The Bush administration: a bigger threat to national security than a foreign spy. That was Tom Brokaw's implicit assumption in his interview with former CIA Director George Tenet on this morning's "Today." Along the way, Brokaw accused former Defense Secretary Donald Rumsfeld of running a "rogue" intelligence operation.
BROKAW: In the opening passage you describe conversations in the Clinton administration between the Palestinians and the Israelis attempting to get some sort of a new peace arrangement. But the Israelis were demanding the release of Jonathan Pollard, a United States military intelligence analyst who had been selling them secrets, who's in jail for life. You said if you release Jonathan Pollard, I'll resign from the CIA. And yet when you were the head of the CIA, you had Condi Rice ignoring your warnings, Vice-President Cheney exaggerating the threats repeatedly, Don Rumsfeld in the Pentagon running what effectively was a rogue CIA, his own intelligence operation, and you didn't threaten to resign then.

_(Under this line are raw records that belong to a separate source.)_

Within HSE, ordered Cs0.6Li0.4I (Pnma) is found to have a calculated band-gap energy of 4.7 eV.
Within r²SCAN, ScTa6Ge (Pm) is found to have a calculated band-gap energy of 0.0 eV.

Simulation summary

| Compound | Symmetry | Functional | Remark | Highest optical phonon frequency at Γ [cm-1] |
|---|---|---|---|---|
| AlSb2O4Br | P4/mmm, #123 | DFT (PBEsol) | without LO-TO splitting | 621 |
| HgCd3Se2Te2 | Cmm2, #35 | DFT (PBEsol) | without LO-TO splitting | 174 |
| Hf2PtS4Se2 | P3m1 | r2SCAN+D3(BJ) | without LO-TO splitting | 329 |
| LaIrAl6 | P4/mmm | DFT (PBEsol) | without LO-TO splitting | 429 |
| PtNi2Si3 | P4/mmm, #123 | PET-OMat-S (machine-learned potential) | without LO-TO splitting | 331 |
| CuAu2In | P4/mmm | vdW-DF-C09 | without LO-TO splitting | 178 |
| Pb2Sn2Se2STe | Cm, #8 | r2SCAN meta-GGA | without LO-TO splitting | 176 |
| CdMgS2 | P4/mmm | r2SCAN meta-GGA | without LO-TO splitting | 280 |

DFT results

## Cu3PS4 in P63mc
HSE06 results
calculated band gap: 1.57 eV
DFT results

Within r2SCAN+rVV10, polar orthorhombic (Pca21) ZrO2 with Ge on 6.25% of the cation sites ((111) epitaxial film, biaxial strain of -2%, alloy modelled by one Zr30Ge2O64 SQS, spatially uniform switching via a tetragonal structure) is found to have an average displacement of the anions with respect to the cations of 0.481 Å and an average effective charge carried by an anion during switching of -1.95 e.
Mg-substituted polar orthorhombic HfO2 with Mg on 3.12% of cation sites and 1.56% of the O sites vacant to compensate it ((001)-oriented film at -1% epitaxial strain, biaxial, one Hf31MgO63 special quasirandom structure, uniform switching through the Pbcm phase, oxygen ions passing through the cation planes) was studied in r2SCAN+rVV10, where its average displacement of the anions with respect to the cations equals 0.689 Å and its average effective charge carried by an anion during switching equals -1.99 e.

TENET: Well, Tom, I don't know that I agree with the premise of everything in your question, but let me say this. I had a job to do. We had a war on terrorism, we had conflict in Iraq. I thought I could best serve my country by continuing to do my job every day. A Director of Central Intelligence is agnostic on policy because we have to become objective and give them the best data and I thought it was best to serve my country by staying in my job.
BROKAW: But if the country was not getting the true story, which it's fairly clear from your book that it was not, that the Vice-President had one clear view of what was necessary in Iraq, that the Defense Department had its own intelligence operation going on, and Condoleeza Rice was not responding with alacrity to your warnings, very clear warnings, in July of 2001 that an attack was imminent, doesn't a country deserve to know that?
TENET: Well, Tom, I chose to do my job in a way in which you stay inside the system. You do your best. You push your objective analysis. You make people aware of what you believe to be true. People are asking, why are you talking now, why were you silent so long? I certainly wasn't silent within the purview of my job and the councils of the administration in terms of what we said and how we said it.
Brokaw never explained how an intelligence operation created by a Secretary of Defense who was appointed by the president, and which operation in turn reported to the president, could be considered "rogue." And while Tenet oh-so-delicately declined to necessarily agree with all of Brokaw's accusations, he pointedly did not take issue with Brokaw's stunning "rogue" allegation.
Note also Brokaw's claim that "the country was not getting the true story." The former Nightly News anchor seems to align himself with the "Bush lied, people died" crowd.
Meanwhile, what ever happened to the stiff upper lip? Aren't spymasters supposed to be the ultimate in self-abnegation; grey men who are never seen, let alone heard? Not only does Tenet write his book, he makes an overwrought, highly emotional 60 Minutes appearance to flog it. What's worse, all his sturm and drang is in the service not of promoting national security but of righting what he sees as wrongs done to him and his reputation. Tenet should have waited at least until this administration was out of office before so publicly trying to settle scores. His self-serving outburst does nothing to serve his country, and to the contrary is surely the cause of disdainful amusement at the U.S.'s expense in various quarters around the world.
Aside: Is Meredith miffed that NBC apparently didn't consider her up to handling the Tenet interview? Would Matt Lauer have conducted it had he not been off on his "Where in the World is Matt Lauer Tour" or was Brokaw always going to do the interview in any case?